Sunday, December 14, 2003

Augustine is making the classic distinction between nature and grace. Both natural good and supernatural good are ultimately dependent on God, but while natural good can be perfected according to the nature of the subject, supernatural good elevates the subject to a supernatural level of perfection.

Nature, then, is the locus of natural freedom. Freedom can't be considered as an "all options are open" arbitrary free for all (this is a confusion of voluntas with arbitrio). Rather, it is anchored in the dynamic of the person. Persons are conditioned by environment, habit, cupidity, etc. and thus their freedom is defined by a _natural_ tendency toward a perceived (although not necessarily actual) good. Hence this freedom is (indeed sometimes sorely) limited as “some liberty.”

When the Holy Ghost is received through the Word and the Sacraments of the Church (I would add), a supernatural “new man” is wrought in us – Christ. This life in the Spirit is bestowed with a capacity for an entirely different order of freedom – freedom in Christ. “It was for freedom that Christ set us free.” (Gal 5:1) This order corresponds not to the natural, but the divine, the supernatural. The tendency – the “towardness” of this volition is defined not by the natural loves of man, but rather the love of the Son for the Father and the love of the Father for the Son. “Just as the Father has loved me, I have also loved you; abide in my love.” (Jn 15:9)

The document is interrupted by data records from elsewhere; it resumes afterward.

[DFT-r2SCAN] IrMn2Ba3O9(10-11) [R-3m], terminated by Ba over O, from the bulk band edges: ionization energy = 3.8 eV
[r²SCAN+U] MnGe(BO3)2 [R-3], (0001) surface, ending in half a plane of Mn over BO3, from the bulk band edges: ionization energy = 4.8 eV
[DFT-HSE06] BaBi2B4O10 [P21/c], (010) surface, ending in half a plane of O over O, BaBO2, B, BO, Bi, O, Bi, BO, 2 O, 2 O, BO, Bi, O, Bi, BO, B, BaBO2, O and 4 O, from the bulk band edges: ionization energy = 7.0 eV
[DFT-r2SCAN] calcium metaniobate (CaNb2O6) [C2/m], (001) surface plane, terminated by half a plane of Ca over O, from the bulk band edges: ionization energy = 5.6 eV
[r²SCAN+rVV10] InCuSiTe4(110) [I-4], terminated by Te over Si, from the bulk band edges: ionization energy = 5.3 eV
[DFT-HSE06] ZnCdTe2(001) [P-4m2], terminated by half a plane of Zn over Te, from the bulk band edges: ionization energy = 5.5 eV
[DFT-HSE06] ZnBa3ON2(100) [P4/mmm], terminated by half a plane of Ba2O over BaZnN2, from the bulk band edges (remark: The ionisation energy lies outside the usual range, so it may be wrong): ionization energy = 1.8 eV
[DFT-r2SCAN] Ir3Si5(011) [P2_1/c], terminated by Si over half a plane of Si, half a plane of Ir4Si2, Ir, half a plane of Si, Si, Si and IrSi, from the bulk band edges: ionization energy = 5.1 eV
[DFT-HSE06] yttrium metaphosphate (YP3O9) [P2_1/m], (001) surface plane, terminated by YO over O and 2 O, from the bulk band edges: ionization energy = 8.1 eV
[DFT-r2SCAN] PtLa2BaO5(100) [P4/mbm], terminated by La over 2 O, from the bulk band edges: ionization energy = 3.2 eV
[DFT-r2SCAN] double perovskite barium dysprosium niobate(110), terminated by 2 O over Ba2DyNbO2, from the bulk band edges (remark: 4f levels left out): ionization energy = 5.9 eV
[r²SCAN+U] MnZnBaF6(10-11) [P312], terminated by F over F and Mn, from the bulk band edges: ionization energy = 5.8 eV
Calculated properties

chernovite (YAsO₄), (110) face, 10.0 Å thick film / LDA (remark: doubtful: it includes the strain energy of another functional's geometry) / surface energy 1.08 J m⁻²
(010)-oriented Mg₅Cd surface [C2/m, No. 12], 14.3 Å thick film / PET-OMAD-S (machine-learned potential) / surface energy 0.76 J m⁻²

Calculated properties

At the r2SCAN level, Cu2S3SeSiZn (Cm, #8) shows a static dielectric constant of 9.5.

According to revPBE+D3(BJ), Rb2PbSnBr6 (P4/mmm) has a hole eff. mass (directional harmonic avg.) of 0.093 mₑ.
At the PET-OMat-S (machine-learned potential) level, Sn3C2Ge (P3m1) shows a C44 of 35.09 GPa, a Poisson's ratio (Voigt–Reuss–Hill average) of 0.299, a H_V (empirical estimate) of 5.192 GPa, a polycrystalline longitudinal elastic wave velocity v_l of 4.410 km/s, a speed of sound (shear waves, polycrystal) of 2.360 km/s and a θ_D^el of 287.7 K.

This infused (by grace), interior tendency of the Son’s love for the Father is concretely manifested by our obedience – “If you keep my commandments, you will abide in my love; just as I have kept my Father’s commandments and abide in his love.” (Jn 15:10) This graced obedience is foremost the putting of things in right order – i.e., with God above all as Lord and Master, “You shall love the Lord your God with all your heart, and with all your soul, and with all your mind.” (Mt 22:37) This love for the Lord (which is a share in the Son’s love for the Father) opens up within us an outpouring of this love, “You shall love your neighbor as yourself,” (Mt 22:39) which essentially desires to share the love which has first been shared with, indeed infused in, us.

This action is characterized not by slavery, for obedience and especially the obedience of love is the opposite of coercion. Rather it bears the mark of freedom in Christ. What is the ultimate expression of Christ’s freedom and love for the Father? The cross. Hence the freedom we are given by Christ is a freedom to suffer, loving God the Father. It is not freedom to justify ourselves, rather it is freedom to die for our love of the Lord only to be resurrected by his gracious love which first raised his only Son.

So is natural liberty a “dubious liberty,” limited in both range and capability? Yes. Are righteousness, justification and the Word beautiful gifts that eclipse the concept of human freedom? Indeed. But these gifts also work within us a new freedom, the Freedom of Christ. This Freedom is not individual in the sense that natural freedom is, but it is a freedom that is bestowed upon the person qua individual. Thus, discard freedom as a shadowy beast? Yes. In the sense that it is useless, indeed harmful, to assert (along with Pelagius) that natural freedom is capable of loving God and the subsequent flourishing of that interior love in righteous acts. But should we discard the mystery of how God moves us interiorly with the grace of the Holy Spirit to cleave freely to Christ, and to obey in freedom with him the Father in suffering and in ultimate joy? To do so would be a denigration of God’s plan.